→ **WHAT YOU SHOULD DO**
Over all lines in the data below, count those holding "electrons" and give only the result.

= = = =

Simulation summary

gas-phase dissociative ionization e⁻ + SnMe3(CF3) → SnMe3⁺ + CF3 + 2 e⁻
functional: ωB97M-V//ωB97X-D3(BJ)
remark: not checked against measurements
thermochemical threshold Eth(0 K): 9.43 eV

gas-phase ion-pair dissociation e⁻ + AsO2(OH) → AsO(OH)⁺ + O⁻ + e⁻
functional: r²SCAN-D4//ωB97X-D3(BJ)
remark: not checked against measurements
thermochemical threshold Eth(0 K): 11.94 eV

the gas-phase dissociative electron attachment e⁻ + BF3 → BF2 + F⁻
functional: CCSD(T)//ωB97X-D3(BJ)
remark: not checked against measurements
thermochemical threshold Eth(0 K): 3.98 eV

gas-phase dissociative electron attachment e⁻ + HfCp2(OH) → HfCp2 + OH⁻
functional: PBE0-D3(BJ)//ωB97X-D3(BJ)
remark: not checked against measurements; a ground state's spin is unsure
thermochemical threshold Eth(0 K): 3.76 eV

electron-impact ion-pair formation from gas-phase As(OH)3 yielding As(OH)2⁺ and OH⁻
functional: B2GP-PLYP-D3(BJ)//ωB97X-D3(BJ)
remark: not checked against measurements
thermochemical threshold Eth(0 K): 9.60 eV

the gas-phase dissociative ionization e⁻ + SiH2(OSiH3) → SiH2⁺ + SiH3O + 2 e⁻
functional: ωB97M-V//ωB97X-D3(BJ)
remark: not checked against measurements
thermochemical threshold Eth(0 K): 13.37 eV

the gas-phase dissociative electron attachment e⁻ + HfCl4(C2H4) → HfCl3(C2H4) + Cl⁻
functional: B2GP-PLYP-D3(BJ)//ωB97X-D3(BJ)
remark: not checked against measurements
thermochemical threshold Eth(0 K): 0.69 eV

Br⁻ production by DEA to gas-phase SnH2Br2 with SnH2Br as the neutral fragment
functional: PBE0-D3(BJ)//ωB97X-D3(BJ)
remark: not checked against measurements
thermochemical threshold Eth(0 K): 0.04 eV

electron-induced loss of a singly charged hydrogen cation from gas-phase GeH(NH2) leaving neutral Ge(NH2) and 2 free electrons
functional: B2GP-PLYP-D3(BJ)//ωB97X-D3(BJ)
remark: not checked against measurements
thermochemical threshold Eth(0 K): 16.43 eV

gas-phase ion-pair dissociation e⁻ + TaCl3I → TaCl2I⁺ + Cl⁻ + e⁻
functional: CCSD(T)//ωB97X-D3(BJ)
remark: not checked against measurements
thermochemical threshold Eth(0 K): 8.15 eV

gas-phase dissociative ionization e⁻ + SnMe3(NMe2) → SnMe3 + NMe2⁺ + 2 e⁻
functional: B2GP-PLYP-D3(BJ)//ωB97X-D3(BJ)
remark: not checked against measurements; a ground state's spin is unsure; the ion is taken intact, though it has a lower isomer
thermochemical threshold Eth(0 K): 11.56 eV

gas-phase ion-pair dissociation e⁻ + SiCl2(OH2) → SiCl(OH2)⁺ + Cl⁻ + e⁻
functional: CCSD(T)//ωB97X-D3(BJ)
remark: not checked against measurements
thermochemical threshold Eth(0 K): 7.13 eV

electron-induced loss of a singly charged chlorine cation from gas-phase NH2Cl leaving neutral NH2 and 2 free electrons
functional: B2GP-PLYP-D3(BJ)//ωB97X-D3(BJ)
remark: not checked against measurements
thermochemical threshold Eth(0 K): 15.32 eV

gas-phase dissociative ionization e⁻ + Mo(EtCp)(CO)2 → Mo(EtCp)(CO)⁺ + CO + 2 e⁻
functional: B2GP-PLYP-D3(BJ)//ωB97X-D3(BJ)
remark: not checked against measurements
thermochemical threshold Eth(0 K): 8.50 eV

gas-phase ion-pair formation e⁻ + [AlMe2Cl]2 → AlMe2Cl⁺ + AlMe2Cl⁻ + e⁻
functional: CCSD(T)//ωB97X-D3(BJ)
remark: not checked against measurements
thermochemical threshold Eth(0 K): 10.51 eV

gas-phase ion-pair dissociation e⁻ + GeOF → GeF⁺ + O⁻ + e⁻
functional: PBE0-D3(BJ)//ωB97X-D3(BJ)
remark: not checked against measurements
thermochemical threshold Eth(0 K): 10.18 eV

the gas-phase dissociative electron attachment e⁻ + GeMe2Et → GeMeEt + CH3⁻
functional: CCSD(T)//ωB97X-D3(BJ)
remark: not checked against measurements
thermochemical threshold Eth(0 K): 2.01 eV

the gas-phase ion-pair formation e⁻ + SiMe3(nBu) → SiMe3⁻ + nBu⁺ (rearranged) + e⁻
functional: ωB97M-V//ωB97X-D3(BJ)
remark: not checked against measurements
thermochemical threshold Eth(0 K): 9.91 eV

O⁻ production by DEA to gas-phase IrO2I with IrOI as the neutral fragment
functional: ωB97M-V//ωB97X-D3(BJ)
remark: not checked against measurements; unsure, as CCSD(T) disagrees; includes a large, rough spin-orbit shift; a ground state's spin is unsure; spin-contaminated
thermochemical threshold Eth(0 K): 3.47 eV

S⁻ production by DEA to gas-phase GeS2 with GeS as the neutral fragment
functional: B2GP-PLYP-D3(BJ)//ωB97X-D3(BJ)
remark: not checked against measurements
thermochemical threshold Eth(0 K): 0.67 eV

gas-phase dissociative ionization e⁻ + BMe2(NEt2) → BMe(NEt2)⁺ + CH3 + 2 e⁻
functional: r²SCAN-D4//ωB97X-D3(BJ)
remark: not checked against measurements
thermochemical threshold Eth(0 K): 9.50 eV

gas-phase dissociative ionization e⁻ + TiCl2(OEt) → TiCl(OEt) + Cl⁺ + 2 e⁻
functional: ωB97M-V//ωB97X-D3(BJ)
remark: not checked against measurements
thermochemical threshold Eth(0 K): 17.68 eV

gas-phase dissociative electron attachment e⁻ + ZrCl3(Me-amd) → ZrCl3⁻ + Me-amd, Me-amd: N,N'-dimethylacetamidinato
functional: PBE0-D3(BJ)//ωB97X-D3(BJ)
remark: not checked against measurements; a ground state's spin is unsure
thermochemical threshold Eth(0 K): 3.34 eV

gas-phase ion-pair formation e⁻ + Cu(hfac)(vtms) → Cu(vtms)⁺ (rearranged) + hfac⁻ + e⁻, hfac: hexafluoroacetylacetonato, vtms: vinyltrimethylsilane
functional: r²SCAN-D4//ωB97X-D3(BJ)
remark: not checked against measurements
thermochemical threshold Eth(0 K): 6.87 eV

PBE0-D3(BJ)/SMD//B3LYP-D4 with no outer waters gives the aqueous conversion of [Zn(C3H5NO2S)(H2O)2] (distorted trigonal bipyramidal, singlet, ligand bound by 1 amine N, 1 carboxyl O and 1 thiol S) to [Zn(C3H5NO2S)(H2O)4] (octahedral, singlet, ligand bound by 1 amine N and 1 thiol S) (balanced by liquid water; ligand, in any protonation state: L-cysteinate) (remark: not checked against measurements) a standard Gibbs energy change at 25 °C of 15.0 kJ/mol.
DFT-PBEsol gives La substituting for Si in a stack of amorphous SiO₂ sandwiched between W(110) electrodes, with 1.8 nm⁻² of excess O (3.0 Å from the electrode's outermost atomic layer at interface 1, bonded to 4 O, 8.8×10¹³ cm⁻²) (remark: one site in one model; the defect moves or rebonds away from this site; includes another atom's leaving its site) a number of Bader electrons that the electrode gains from the defect of -0.37 and a Bader charge of the La atom of 2.06 e.
DFT-r2SCAN gives Hf_Al in Al₇BN₈ in Cm, monoclinic (chemically ordered alloy, 4b site, 4 N neighbors, mean bond length 1.90 Å) (remark: a lower state may be missing; the spin is unsure) a unpaired electrons (charge +1) of 0.0, a unpaired electrons (charge 0) of 1, a unpaired electrons (charge -1) of 0.0 and a local moment on the Hf atom (charge 0, in its PAW sphere) of 0.23 μB.
ωB97M-V//ωB97X-D3(BJ) gives gaseous Fe(O2CH) (name: (formato)iron) (remark: not checked against measurements; a ground state's spin is unsure) a vertical ionization energy of 7.51 eV, an adiabatic ionization energy of 7.28 eV, a vertical electron affinity of 1.03 eV and an adiabatic electron affinity of 1.16 eV.
DFT-r2SCAN gives a Ga atom (bonded to 4 O; 3.99 Å from the defect) at an O vacancy (charge 0; the missing O was bonded to 2 Ga and 1 Zn; nearest metals Zn at 1.6 Å, Ga at 1.6 Å, Ga at 2.7 Å, Zn at 3.7 Å and Ga at 3.7 Å) in a-GaZnO (Ga:Zn = 1:1) (remark: not checked against measurements; a learned potential made the glass; with the core hole its sign may differ) an initial-state Ga 1s binding-energy shift (relative to its element's mean in the defect-free film) of 0.45 eV and an initial-state Ga 1s binding-energy shift (relative to the same atom without the defect) of -0.12 eV.
r2SCAN+rVV10//rev-vdW-DF2 predicts that CH₃CCHC(CH₂)O* → CH₃CCHC(CH)O* + H* on Mo(321) (remark: not checked against measurements) has a reaction energy (each species adsorbed separately) of -0.44 eV.
PBEsol + transition-state theory with r2SCAN vibrations gives a single Hf vacancy at the mixed Hf/Si-terminated Hf₂Si(101) surface (CuAl₂ type) (bulk-truncated surface, most stable termination) (remark: the same calculation in r2SCAN missed its lab check on pure metals' adatoms; this ideal face wouldn't be stable in equilibrium; the path runs obliquely to this direction) a log10 of the defect's own diffusion coefficient in cm²/s at 300 °C (along [-1-11]) of -22.5, a log10 of the surface mass-transport diffusivity δD in cm³/s at 100 °C (along [-1-11], stoichiometric crystal) of -52.1, a log10 of the surface mass-transport diffusivity δD in cm³/s at 300 °C (along [-1-11], stoichiometric crystal) of -37.0 and a log10 of the surface mass-transport diffusivity δD in cm³/s at 400 °C (along [-1-11], stoichiometric crystal) of -32.8.
ωB97M-V//ωB97X-D3(BJ) predicts that the gas-phase dissociation allyl⁺ → CH2CHCH⁺ (rearranged) + H (parent molecule: allyl radical) (remark: not checked against measurements) has a dissociation energy at 0 K of 3.81 eV.
r2SCAN + Landauer transport predicts that the fcc Rh bicrystal boundary of Σ3 asymmetric tilt type, (775̄)∥(1̄ 1̄ 11), tilt axis [11̄0] (remark: this method missed its lab check) has a specific resistance of 0.345 fΩ m², a mean electron reflection probability (incident from the (77-5) grain) of 42.4 %, a mean electron reflection probability (incident from the (-1 -1 11) grain) of 46.1 % and a Landauer conductance per area of 1.283 ×10¹⁵ S/m².
collision-limit rate theory on PW6B95-D3(BJ)//ωB97X-D3(BJ) predicts that the gas-phase ligand exchange TaI5 + AlCl3 → TaClI4 + AlCl2I (remark: not checked against measurements; no saddle was found, and the real rate may be far lower) has a log10 of an upper bound on the rate constant in cm³ molecule⁻¹ s⁻¹ (100 °C, high-pressure limit) of -9.7, a log10 of an upper bound on the rate constant in cm³ molecule⁻¹ s⁻¹ (200 °C, high-pressure limit) of -9.7, a log10 of an upper bound on the rate constant in cm³ molecule⁻¹ s⁻¹ (300 °C, high-pressure limit) of -9.6 and a log10 of an upper bound on the rate constant in cm³ molecule⁻¹ s⁻¹ (400 °C, high-pressure limit) of -9.6.
optB88-vdW//rev-vdW-DF2 gives the reaction between adsorbed Al(CH₃CH(CH₂)CH₃)3F and adsorbed TiF₃ that yields adsorbed Al(CH₃CH(CH₂)CH₃)2F and adsorbed Ti(CH₃CH(CH₂)CH₃)F₃ on the Al-terminated (110) surface of Al₃Ti (remark: this method puts whole depositions too far uphill) a reaction energy (each species adsorbed separately) of -0.58 eV.
rev-vdW-DF2 gives the reaction WO2Cl2(g) + 5 SiH4(g) → WSi2(s) + SiCl2(g) + 2 SiO(g) + 10 H2(g) (remark: this method missed its lab check, putting depositions too far uphill) an electronic reaction energy of 1.85 eV, a reaction free energy with each gas at 1 bar (200 °C) of -2.41 eV, a reaction free energy with each gas at 1 bar (300 °C) of -3.21 eV and a reaction free energy with each gas at 1 bar (400 °C) of -4.04 eV.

Computed values

compound	case	method	remark	result
a-SiO2 functionalized with OH at 4.1 groups/nm²	Si atom (in Cl5Si2; bonded to 3 Cl and Si) of the adsorbed product of the step O-H* + Si2Cl6 → O-Si(SiCl3)Cl2* + HCl (SiCl3 = trichlorosilyl), coverage 0.69 per nm²	r2SCAN ΔSCF on r2SCAN+rVV10 geometries	its lab check passed, but had no case like this; one small patch, and a learned potential made the glass; the surface is metastable, as it has a lower form; the product may have lower forms	Si 2p3/2 BE (vs. E_vac of the adsorbate-free surface, one-point calibration to experiment) 108.66 eV; Si 2p3/2 binding energy shift relative to the substrate peak -0.20 eV; initial-state Si 2p3/2 chemical shift referenced to the substrate signal 0.51 eV; final-state contribution to the Si 2p3/2 core-level shift relative to the substrate peak -0.71 eV
Si(100)-(2×1), with one H on each dimer atom	surface Si atom (bonded to 3 Si, and to Si of the adsorbate; level with the adsorbate-free surface's top heavy atom) beside the adsorbed product of the step Si-H* + SiHCl3 → Si-SiHCl2* + HCl, coverage 0.85 per nm²	r2SCAN ΔSCF on r2SCAN+rVV10 geometries	its lab check passed, but had no case like this; the product may have lower forms	Si 2p3/2 BE (vs. E_vac of the adsorbate-free surface, one-point calibration to experiment) 104.02 eV; Si 2p3/2 binding energy shift relative to the substrate peak 0.17 eV; initial-state Si 2p3/2 chemical shift referenced to the substrate signal 0.04 eV; final-state contribution to the Si 2p3/2 core-level shift relative to the substrate peak 0.13 eV
pristine NiSi(010) in the Pnma setting with b as the smallest lattice parameter	surface Si atom (bonded to 4 Ni and Si, and to F of the adsorbate; 0.1 Å above the adsorbate-free surface's top heavy atom) beside reacted SiF4 (split into F3Si (on Si) and F (on Si)), coverage 0.89 per nm²	r2SCAN ΔSCF on r2SCAN+rVV10 geometries	its lab check passed, but had no case like this; the thin slab distorts; the surface is metastable, as it has a lower form; other products may be lower	Si 2p3/2 binding energy (referenced to the Fermi level, calibrated to one measured line) 100.07 eV; Si 2p3/2 binding energy shift relative to the substrate peak 0.51 eV; initial-state Si 2p3/2 chemical shift referenced to the substrate signal 0.22 eV; final-state contribution to the Si 2p3/2 core-level shift relative to the substrate peak 0.29 eV
β-Si3N4 (0001) facet functionalized with NH2 at 6.0/nm² and NH at 6.0/nm²	Si atom (in C2H9N2Si; bonded to H and 2 N, and to N of the surface) of the adsorbed product of the step N-SiH(NMe2)2* + NH3 → N-SiH(NH2)(NMe2)* + HNMe2 (earlier: SiH(NMe2)3 binds at N-H and loses NMe2 as HNMe2), coverage 0.67 per nm²	PBEsol ΔSCF on r2SCAN+rVV10 geometries	its lab check passed, but had no case like this; the product may have lower forms	Si 2p3/2 BE (vs. E_vac of the adsorbate-free surface, one-point calibration to experiment) 104.99 eV; Si 2p3/2 binding energy shift relative to the substrate peak 0.44 eV
bare CoSi2(111), ending in a Si-Co-Si trilayer	surface Si atom (bonded to 3 Co and Si, and to N of the adsorbate; 0.1 Å above the adsorbate-free surface's top heavy atom) beside reacted SiH2(NEt2)2 (split into C8H21N2Si (on Co and Si) and H (on Co)), coverage 0.91 per nm²	PBEsol ΔSCF on r2SCAN+rVV10 geometries	its lab check passed, but had no case like this; other products may be lower	Si 2p3/2 binding energy (referenced to the Fermi level, calibrated to one measured line) 99.66 eV; Si 2p3/2 binding energy shift relative to the substrate peak 0.08 eV
bare C54-TiSi2(001)	surface Si atom (bonded to 4 Ti, and to Si of the adsorbate; 0.1 Å above the adsorbate-free surface's top heavy atom) beside reacted SiHMe3 (split into C3H9Si (on Si and Ti) and H (on Si and Ti)), coverage 0.64 per nm²	PBEsol ΔSCF on r2SCAN+rVV10 geometries	its lab check passed, but had no case like this; the thin slab distorts; the surface is metastable, as it has a lower form; other products may be lower	Si 2p3/2 binding energy (referenced to the Fermi level, calibrated to one measured line) 99.35 eV; Si 2p3/2 binding energy shift relative to the substrate peak 0.19 eV
clean α-Al2O3(0001) slab	Si atom (in C2H7Si; bonded to H and 2 C, and to O of the surface) of reacted SiHMe3 (split into C2H7Si (on Al and O) and CH3 (on Al)), coverage 0.73 per nm²	HSE06 ΔSCF on r2SCAN+rVV10 geometries	its lab check passed, but had no case like this; other products may be lower	Si 2p3/2 BE (vs. E_vac of the adsorbate-free surface, one-point calibration to experiment) 106.88 eV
Q: What does DFT (r2SCAN) give for MgIn2Se4 (R-3m)?
A: The ε(0) is 10.

Task: estimate the a calculation of effective masses (r²SCAN on HSE06's structure, without spin-orbit coupling) result for Sr8Bi4Ta3SbO24 (P-1, No. 2).
Answer: r²SCAN mean hole effective mass mh* 1.25 m₀, conduction-band density of states effective mass 0.52 m₀, smallest principal value of the conduction-band effective mass tensor 0.41 m₀, electron effective mass in the heaviest direction 0.65 m₀, vertical energy gap from the conduction band edge to the next band up 0.71 eV and density of states effective mass of holes mdh 2.11 m₀

Q: What does r²SCAN, from the Fermi surface give for La2C2H (C2/c, No. 15)?
A: The mean plasma frequency is 2.27 eV.

Experiment gives BaH2 (Pnma) a volume of 18.54 Å³/atom (diffraction).
Q: What does DFT (r2SCAN) give for hexagonal barium hydride?
A: The average volume per atom is 17 A^3/atom.

Q: What does r²SCAN+rVV10 give for K5Ti3O6F5 (P21/m)?
A: The average volume per atom is 14 A^3/atom.

Q: What does r²SCAN, without spin-orbit coupling give for Ca3SbN (P6_3/mmc, No. 194)?
A: The electron effective mass m* is 0.46 m₀.

Q: What does DFT (r2SCAN) give for AlGe4Si5 (I-4, No. 82) (ISPIN = 1)?
A: The average volume per atom is 22 A^3/atom.

Task: estimate the Boltzmann equation in PET-MAD, on a structure that the potential relaxed and DFT didn't result for calcium thioaluminate (CaAl2S4) (I422, No. 97) (temperature: 300).
Answer: directionally averaged lattice contribution to the thermal conductivity at 300 K (MLFF + BTE) 2.47 W/(m K), MLIP-BTE lattice thermal conductivity κL in the best-conducting direction at 300 K 5.16 W/(m K), κL along the lowest-κ direction at 300 K (MLIP, BTE) 1.12 W/(m K), MLIP-based Boltzmann-transport lattice thermal conductivity anisotropy (highest/lowest direction) at 300 K 4.58, average isotopically pure lattice thermal conductivity at 300 K (BTE, machine-learning potential) 2.48 W/(m K) and average fractional linewidth Γ/ω at T = 300 K from the phonon BTE with an ML potential 3.5 %

Task: estimate the the Wannier-Mott model (on r²SCAN's masses and permittivity) result for K2PtTe2 (Immm).
Answer: Wannier-Mott exciton radius 6.6 Å and exciton binding energy in the hydrogenic Wannier model 0.181 eV

Task: estimate the DFT (r2SCAN) result for Ba2TlBi (Amm2).
Answer: net magnetic moment μ 0.0 μB/atom

Task: estimate the hybrid DFT (HSE06) result for Ra2ZnF6 (Fm-3m, No. 225).
Answer: average volume per atom 16 A^3/atom

Task: estimate the DFT (r2SCAN) result for AuAlBr4 (P-42c, No. 112).
Answer: ρ 4.56 g cm⁻³, energy above the convex hull of competing phases 62 meV/atom and atomization energy per atom 2.89 eV atom⁻¹

Q: What does DFT (r2SCAN) give for Mg2InB3 (R-3m, No. 166)?
A: The calculated band-gap energy is 0.0 eV.

Task: estimate the a learned potential, harmonic, on a structure that the potential relaxed and DFT didn't result for zinc phosphorus triselenide (Zn2P2Se6) (R-3, No. 148).
Answer: lowest zone-center optical phonon frequency (MLIP, imaginary shown as negative) 45 1/cm, highest Γ-point phonon frequency without LO-TO splitting (machine-learning potential) 505 1/cm, lowest phonon frequency at cell-doubling wavevectors from a machine-learning potential (negative if imaginary) 24 1/cm, imaginary soft-mode frequency from an ML potential (most negative value, 0 if none) 0 1/cm, upper limit of the phonon spectrum predicted by an ML potential 507 1/cm and mean phonon frequency ⟨ω⟩ (MLIP) 185 1/cm

Task: estimate the hybrid DFT (HSE06) result for tetragonal LiYO2 (I4_1/amd, No. 141).
Answer: calculated min. direct gap 6.08 eV

Q: What does DFT (r2SCAN) give for Bi2Pd2Te5 (P-3m1, No. 164)?
A: The solar-weighted absorptance of a planar surface is 19 %, the localised surface plasmon Q factor (−ε1/ε2) for 532 nm light is 1.59, the 532 nm reflectivity is 79 % and the T_vis (daylight, 10 nm thick film) is 20 %.

Q: What does hybrid DFT (HSE06) give for Ba2CdAs2 (Cmc2_1, No. 36)?
A: The net magnetic moment μ is 0.0 μB/atom.

Task: estimate the PBEsol, with the gap widened to HSE06's result for zinc-blende ZnS.
Answer: electronic dielectric constant with a scissor shift to the HSE06 band gap 5.2 and static dielectric constant with the band gap corrected to the HSE06 value 8.4

Q: What does r²SCAN+rVV10 give for KI2O5F (Pc, No. 7)?
A: The ρ is 4.02 g cm⁻³ and the atomization energy per atom is 3.02 eV atom⁻¹.

Task: estimate the rev-vdW-DF2 result for KAsS2 (Cc).
Answer: average volume per atom 29 A^3/atom

Task: estimate the r²SCAN+rVV10 result for AgGe2SbTe4 (R-3m, No. 166).
Answer: average volume per atom 27 A^3/atom

Q: What does DFT (r2SCAN) give for Ba2HfZrO6 (P4/mmm)?
A: The ε(0) is 45.

Measurements on SrO (Fm-3m) find a smallest direct gap of 5.79 eV (NaCl type, single crystal, 2 K, direct gap at X point).
Task: estimate the evGW0 from PBE result for rock-salt strontium oxide (Fm-3m, No. 225).
Answer: minimum vertical QP gap in eigenvalue-only self-consistent GW with fixed W (evGW0) 5.88 eV

Q: What does r²SCAN+rVV10 give for LiSc(SO4)2 (P-4, No. 81) (remark: without LO-TO splitting)?
A: The maximum zone-center phonon frequency (no LO-TO splitting) is 1293 1/cm.

Q: What does r²SCAN+rVV10 give for SrCrF8 (P2/m, No. 10)?
A: The net magnetic moment μ is 0.1 μB/atom.

Q: What does DFT (PBEsol) give for YPt2Al2 (I4/mmm) (wavelength: 633, thickness: 10)?
A: The minimum plasma frequency over polarization directions is 5.16 eV, the intermediate principal plasma energy normalized to the largest is 1, the 633 nm reflectivity is 68 %, the localised surface plasmon Q factor (−ε1/ε2) for 633 nm light is 0.97, the L* colour parameter is 82 and the redness (a*) is -1.

Task: estimate the DFT (r2SCAN) result for hexagonal ErGaO3.
Answer: shear modulus μ 85 GPa and tensile modulus 222 GPa

Q: What does DFT (r2SCAN) give for CsPd5BiS2 (P4/mmm)?
A: The ρ is 8.28 g cm⁻³, the energy above the convex hull of competing phases is 43 meV/atom, the atomization energy per atom is 3.78 eV atom⁻¹ and the DOS(EF) is 0.34 per eV per atom.

Q: What does DFT (r2SCAN) give for Hg3Ge2O5 (C2, No. 5)?
A: The calculated Kane energy parameter of the lowest vertical band-to-band transition is 3.16 eV.

Task: estimate the DFT (PBEsol) result for CaB3C3 (P-62m).
Answer: net magnetic moment μ 0.0 μB/atom

Q: What does DFT (r2SCAN) give for SrPtIn4 (Cmcm, No. 63)?
A: The spectral bandwidth of optical hyperbolicity is 0.00 eV, the C* value in CIELAB colour space is 4, the L* colour parameter is 85, the redness (a*) is 1, the CIE b* is 4 and the minimum plasma frequency over polarization directions is 3.89 eV.

Q: What does r²SCAN+rVV10 give for K2NaCl3 (P-3m1, No. 164)?
A: The average volume per atom is 27 A^3/atom.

= = = =

→ **RESULT**
4